Work task -> Check the forum thread on PARSE rules against these three statements, and for each one please answer yes or no and quote exactly the words of the thread that decide it. (a) At the top level, PARSE accepts rules of any type. (b) R3-Alpha matches x as a rule in the [some x] case. (c) The possibility labeled as best is to match x as value.

** Document passage follows **

Should PARSE Rules Always Be BLOCK!s ?

hostilefork · November 7, 2020, 5:26am

At the top level, PARSE allows only a BLOCK! rule.

>> parse ["abc"] "abc" 
** Script Error: parse does not allow #[datatype! text!] for its rules argument

But when a rule is being invoked by reference, you get the option of that reference not having to be a BLOCK!:

>> rule: "abc"

>> parse ["abc"] [rule]
== ["abc"]

Being able to break down your parse rules into named subexpressions is one of the huge advantages PARSE has over things like RegEx.

But there are questions raised about whether certain fetched contents from names should be matched as value, matched as rule, or considered errors.

As an example: What do you think this should do?

>> x: first [skip]
== skip

>> parse [skip skip] [some x]
???

There seem to be three possibilities for what [some x] does in this context:

First Possibility: match x as rule, e.g. act like [some skip]

This is what R3-Alpha does, and allowing "rule indirection"... e.g. if a word looked up to a word that was a rule, it could be used:

r3-alpha>> x: first [skip]
== skip

r3-alpha>> parse [skip skip] [some x]  
== true

On the surface, this has the appeal of generality and the substitution principle. It implies any term that could occur in the rules as source could be put behind a WORD!.

 >> x: '(print "Hi!")
 == (print "Hi")

 >> parse "aa" [some ["a" x]]
 Hi!
 Hi!
 == "aa"

I am not a fan of this. It may be what you meant when it's something like a word or group, I think the more likely intent with a generic X would be that you were trying to match the content literally.

(And retriggering rules looked up via WORD! is very sketchy...especially if the rule takes arguments. Beyond being sketchy, it simply doesn't work in the UPARSE combinator model.)

Second Possibility: match x as value, e.g. act like [some 'skip]

Despite this being more likely what you meant, there's no need to guess. We have a new means of accomplishing this with the @-types that is much more general:

>> parse [skip skip] [some @x]
== skip

This lets you fetch a value and match it literally. So BLOCK! is not matched as a rule either:

>> block: [some "a"]
== [some "a"]

>> parse [[some "a"] [some "a"]] [some @block]
== [some "a"]

Third (Best) Possibility: Error

I feel a twinge of prescriptivism in saying that you either use the @xxx syntax at your reference sites or you form your subrules as proper blocks -or- inert values (strings and binaries).

** End of Document passage **
** Information provided follows **

First-principles data

When SnAl2 (No. 164) is calculated with PBE+D3(BJ), the volume is 20 Å³/atom. When Li2HgGa2As (No. 156) is calculated with DFT-PBEsol, the computed band gap is 0.0 eV. When KPt2S3 (R-3m) is calculated with HSE06@PBE, the computed smallest direct gap is 2.118 eV. When KCoNiIn9 (No. 187) (+1.2% biaxial strain in the (10-10) plane) is calculated with PET-MAD-S 1.6 (machine-learned potential), the energy relative to the unstrained cell is 1.818 meV/atom and the mean in-plane stress, positive in tension is 1.024 GPa. When KGaSiO4 (No. 173) is calculated with SevenNet-l3i5 (machine-learned potential) (remark: without LO-TO splitting), the top optical phonon is 1047 cm-1. We ran DFT-r2SCAN on cubic CsPbBr3 and found that its mean electron mass is 0.23 m_e. When rhombohedral Bi (No. 166) is calculated with DFT-PBE (remark: doubtful), the density of states within about 0.4 eV of the Fermi level is 0.161 states/eV per atom. We ran DFT-PBEsol on Hf3CoRu2B3 (No. 38) (-1% biaxial strain in the (100) plane) and found that its longest distance from Hf to its first shell of neighbours is 2.787 Å and its strain normal to the (100) plane is 0.867 %. When YGaAl4N6 (No. 8) is calculated with PET-OMAD-S+D3(BJ) (machine-learned potential), the shear modulus (Hill average) is 67.36 GPa, the Young's modulus (Hill average) is 179.4 GPa, the Poisson's ratio (Hill average) is 0.331, the longitudinal speed of sound in a polycrystal is 7.951 km/s, the transverse speed of sound in a polycrystal is 3.994 km/s and the elastic Debye temperature is 591.0 K. When Ca2Cu6P5 (No. 139) (-2% biaxial strain in the (001) plane) is calculated with AM05, the density of states within about 0.4 eV of the Fermi level is 0.223 states/eV per atom. We ran r2SCANh on Ce2BaSnO6 (No. 146) and found that its computed band gap is 2.5 eV. When HfSn3S2Se6 (No. 156) is calculated with SevenNet-l3i5+D3(BJ) (machine-learned potential), the volume is 25 Å³/atom. We ran DFT (LDA) on a two-dimensional crystal of SnSiSSe3 (remark: doubtful) and found that its work function is 5.8 eV. We ran PET-MAD-S 1.6 (machine-learned potential) on B2 AlPd and found that its shear modulus (Hill average) is 55.16 GPa, its Young's modulus (Hill average) is 147.3 GPa, its elastic constant C11 is 181.2 GPa, its elastic constant C12 is 132.5 GPa, its elastic constant C44 is 94.47 GPa and its Poisson's ratio (Hill average) is 0.335. We ran PBE+D3(BJ) on VW2NbS8 (No. 25) and found that its volume is 17 Å³/atom. When Hf2TiN3 (Immm) (-0.8% biaxial strain in the (001) plane) is calculated with DFT-PBE, the volume is 11 Å³/atom. When Li2PdAl (F-43m) is calculated with DFT-PBEsol, the density of states within about 0.2 eV of the Fermi level is 0.367 states/eV per atom and the mean Fermi velocity is 8.446 10⁵ m/s. We ran WC on Hf4Ta3 (Imm2) (at 12 GPa) and found that its density of states within about 0.2 eV of the Fermi level is 1.178 states/eV per atom. We ran DFT-PBEsol on CaSnBi2 (No. 123) (remark: doubtful) and found that its mean Fermi velocity is 7.887 10⁵ m/s. When rhombohedral NaAsF6 (R-3) is calculated with DFT (LDA) (remark: doubtful: the cell is unstable against strain in DFT), the shear modulus (Hill average) is 14.11 GPa, the Young's modulus (Hill average) is 37.98 GPa, the elastic constant C11 is 56.43 GPa, the elastic constant C12 is 32.73 GPa, the elastic constant C13 is 28.05 GPa and the elastic constant C33 is 81.99 GPa. We ran SevenNet-l3i5 (machine-learned potential) on GeSi4 (No. 12) (+2% uniaxial strain along [010]) and found that its volume is 21 Å³/atom. When Ag4ClI3 (P3m1) is calculated with HSE06@PBE, the computed smallest direct gap is 2.043 eV. We ran DFT-PBE on InGaNAs (No. 156) (+2.4% biaxial strain in the (0001) plane) and found that its computed band gap is 0.0 eV. When TiVO4 (P21/m) (-4.5% biaxial strain in the (100) plane, other dimensions held) is calculated with DFT-PBE, the net moment is 0.2 μB/atom. We ran PBE+U on LiMn5O7F (R3m) and found that its energy of formation is -2.1 eV/atom. We ran MACE-MPA-0 (machine-learned potential) on InGa2AlO6 (No. 146) (-4.5% biaxial strain in the (0001) plane, other dimensions held) and found that its energy relative to the unstrained cell is 72.34 meV/atom and its mean in-plane stress, positive in tension is -27.73 GPa. We ran DFT-PBEsol on cadmoselite (CdSe) and found that its lattice constant a is 4.308 Å, its lattice constant c is 7.031 Å, its density is 5.625 g/cm³ and its mean distance to the nearest neighbour is 2.636 Å. When CdSe (P63mc) is measured, a = 4.298, c = 7.002 Å (wurtzite, 298 K, X-ray diffraction) and the density is 5.655 g/cm³ (hexagonal, single crystal, 298 K). We ran TPSS on Ba2AgSb (Fm-3m) (+3% biaxial strain in the (001) plane) and found that its volume is 38 Å³/atom. We ran DFT-HSE06 on B20 RuGe (P213) (-1% biaxial strain in the (111) plane) (remark: doubtful: the step to a band edge, which was taken from another method's bands, may not hold here) and found that its computed smallest direct gap is 0.647 eV. As measured, unstrained RuGe (B20 cubic, P213) has a band gap of 0.15 eV (ceramic, electrical resistivity). When B2 PdCu is calculated with DFT-PBEsol (remark: without LO-TO splitting), the top optical phonon is 223 cm-1. We ran DFT (LDA) on NaCu2 (No. 227) and found that its lowest optical phonon at the zone centre (negative if imaginary) is 129.2 cm⁻¹. We ran DFT-PBEsol on HfAgTeSe (No. 160) (at 8 GPa) and found that its volume is 21 Å³/atom.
First-principles data

1. scheelite-type barium tungstate(001), 2 O termination above BaW, from the bulk band edges: r2SCAN ionization energy 7.35 eV
2. CH₃O₃PPb(10-10) (R-3), H (out of H₂O) termination above H, HC (out of H₃CPO), H, H, CO, O (out of HO), H₂P (out of H₂CP), Pb, O, HO (out of H₂O) and CO, from the bulk band edges: HSE06 ionization energy 6.82 eV
3. ThOBr (R-3m): r2SCAN+rVV10 energy above hull 6 meV/atom, cohesive energy 6.52 eV/atom, density 7.67 g/cm³, formation energy with spin-orbit coupling -2.952 eV/atom
4. lanthanum yttrium oxide (Ibca), vacancy-mediated lanthanum self-diffusion, ion charge: 3, path: the easiest: HSE06 on a learned potential's paths migration barrier by its own sites alone 1.67 eV
5. CuAu-I-type Ga₂SbAs(100), GaAs termination above GaSb, from the bulk band edges: HSE06 ionization energy 4.87 eV
6. YSe2Cl2 (C2/m): r2SCAN+rVV10 exfoliation energy 9.5 meV/Å², exfoliation energy 45 meV/atom, exfoliation energy from a better stacking 11.4 meV/Å², layer ionisation energy 6.32 eV
7. Mg₄MnTe₄Se(210) (I-4), Mg termination above Mg₂MnTe₄Se: r2SCAN+rVV10 surface energy 0.50 J/m²
8. Ti₂Ni₂GaSb (I-42d), Hᵢ center, in the growth environment that most promotes this defect: r2SCAN with HSE06 band edges formation energy with Fermi level at valence band top (charge +1) 0.34 eV, formation energy with Fermi level at valence band top (charge 0) 1.04 eV
9. RuIn₃(111) (P4₂/mnm), a half layer of In termination above In, from the bulk band edges: r2SCAN electron affinity 3.89 eV
10. strontium molybdate(IV) (C2/m), vacancy-mediated strontium self-diffusion, ion charge: 2, path: the easiest: r2SCAN+U on a learned potential's paths migration barrier 2.88 eV
11. ScNiCuSi₂(001) (I-4m2), a half layer of Sc termination above Si: r2SCAN work function 3.30 eV
12. CrRh2Se4 (C2/m), (20-1) surface, ending in Se over Rh, Se and Cr: r2SCAN moment within spheres of topmost atoms (Cr) 3.19 μB
13. Mg2CdS3 (Fdd2), (010) surface, ending in MgCdS2 over S, from the bulk band edges: HSE06 ionization energy 7.10 eV
14. BaSrZn₂O₂Se₂ (P3m1), Va_Ba center: HSE06 (remark: further charges may be stable) transition level above valence band (+4/-2) 1.17 eV, transition level below conduction band (+4/-2) 1.96 eV
15. tetragonal perovskite strontium hafnate, Va_O center, on the 4a site, fractional coordinates 0, 0, 0.25: DD-RSH-CAM (remark: further charges may be stable; The perfect crystal gains by a distortion that a defect or a carrier set off in another calculation, so it is probably unstable at 0 K, and these numbers are for the undistorted form) transition level above valence band (+2/+1) 4.36 eV, transition level below conduction band (+2/+1) 2.70 eV, transition level above valence band (+1/0) 5.11 eV, transition level below conduction band (+1/0) 1.95 eV
16. aluminium titanate(100) (Cmc2₁), Al₂TiO₅ termination above Al₂TiO₅, from the bulk band edges: r2SCAN electron affinity 3.40 eV
17. wurtzite GaN (P63mc), K on Ga's site: HSE06 transition level above valence band (+1/0) 0.83 eV, transition level below conduction band (+1/0) 2.37 eV, transition level above valence band (0/-1) 1.15 eV, transition level below conduction band (0/-1) 2.05 eV, transition level above valence band (-1/-2) 1.58 eV, transition level below conduction band (-1/-2) 1.62 eV
18. chalcopyrite CuBSe₂, Va_B⁰ center, boron chemical potential at its upper limit: r2SCAN unrelaxed formation energy 1.20 eV
19. Ga2Al4O9 (P-3c1), (10-11) surface, ending in 3 O over GaAl2, from the bulk band edges: HSE06 electron affinity 2.65 eV
20. yttrium carbodiimide (C2/m), Va_Y center: HSE06 (remark: further charges may be stable) transition level above valence band (-1/-2) 1.13 eV, transition level below conduction band (-1/-2) 2.43 eV, transition level above valence band (-2/-3) 1.39 eV, transition level below conduction band (-2/-3) 2.18 eV
21. SrRhGeN (P4/nmm), (001) surface, ending in SrN over Ge: r2SCAN outer atoms move out from slab middle (Sr) -0.03 Å, outer atoms move out from slab middle (N) 0.00 Å
22. rock-salt MnO (Fm-3m): r2SCAN+U volume 10.9 Å³ per atom; vs experimental value: volume 10.96 Å³/atom (diffraction)
23. ThP₂(102) (Pnma), a half layer of P termination above P: r2SCAN tensile surface stress averaged over directions 0.3 N/m
24. Cu₂GaCrO₄(01-11) (P-3m1), a half layer of Cr termination above O: r2SCAN+U outer atoms move out from slab middle (Cr) -0.33 Å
Calculated properties

clean NiSi(010) surface (indexed in Pnma with b as the shortest axis), surface Ni atom (bonded to 4 Si, and to Cl of the adsorbate; 0.2 Å above the adsorbate-free surface's top heavy atom) beside intact adsorbed SiMe3Cl, at a coverage of 0.89/nm² / RPBE ΔSCF on r²SCAN+rVV10 geometries (remark: its lab check passed, but had no case like this; the thin slab distorts; the surface is metastable, as it has a lower form; at best metastable, as a reacted form is lower) / core-level Ni 2p3/2 binding-energy shift (relative to the substrate's own line) -0.87 eV
bare NiAl (110) substrate, Ni atom (bonded to 4 C, and to 2 Ni and 2 Al of the surface) of intact adsorbed Ni(CO)4, at a coverage of 1.08/nm² / PBEsol ΔSCF on r²SCAN+rVV10 geometries (remark: not checked against measurements; partly dissociated, with a bond stretched by over 18%; at best metastable, as a reacted form is lower; less sure for a transition metal in a compound) / core-level Ni 2p3/2 binding-energy shift (relative to Ni bonded to 4 C in gaseous Ni(CO)4, after adding the adsorbate-free surface's work function) -2.81 eV
gaseous tetrakis(trifluorophosphine)nickel (Ni(PF3)4), Ni atom (bonded to 4 P), molecule in vacuo / r²SCAN ΔSCF on r²SCAN+rVV10 geometries (remark: its lab check passed, but lacked some of these elements; less sure for a transition metal in a compound) / core-level Ni 2p3/2 binding-energy shift (relative to Ni bonded to 4 C in gaseous Ni(CO)4) 0.22 eV / initial-state part of the Ni 2p3/2 shift (relative to Ni bonded to 4 C in gaseous Ni(CO)4) -0.01 eV / final-state (screening) part of the Ni 2p3/2 shift (relative to Ni bonded to 4 C in gaseous Ni(CO)4) 0.23 eV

** End of Information provided **

Result for this task ->
(a) No: "At the top level, PARSE allows only a BLOCK! rule."
(b) Yes: "First Possibility: match x as rule, e.g. act like [some skip]" and "This is what R3-Alpha does"
(c) No: "Third (Best) Possibility: Error"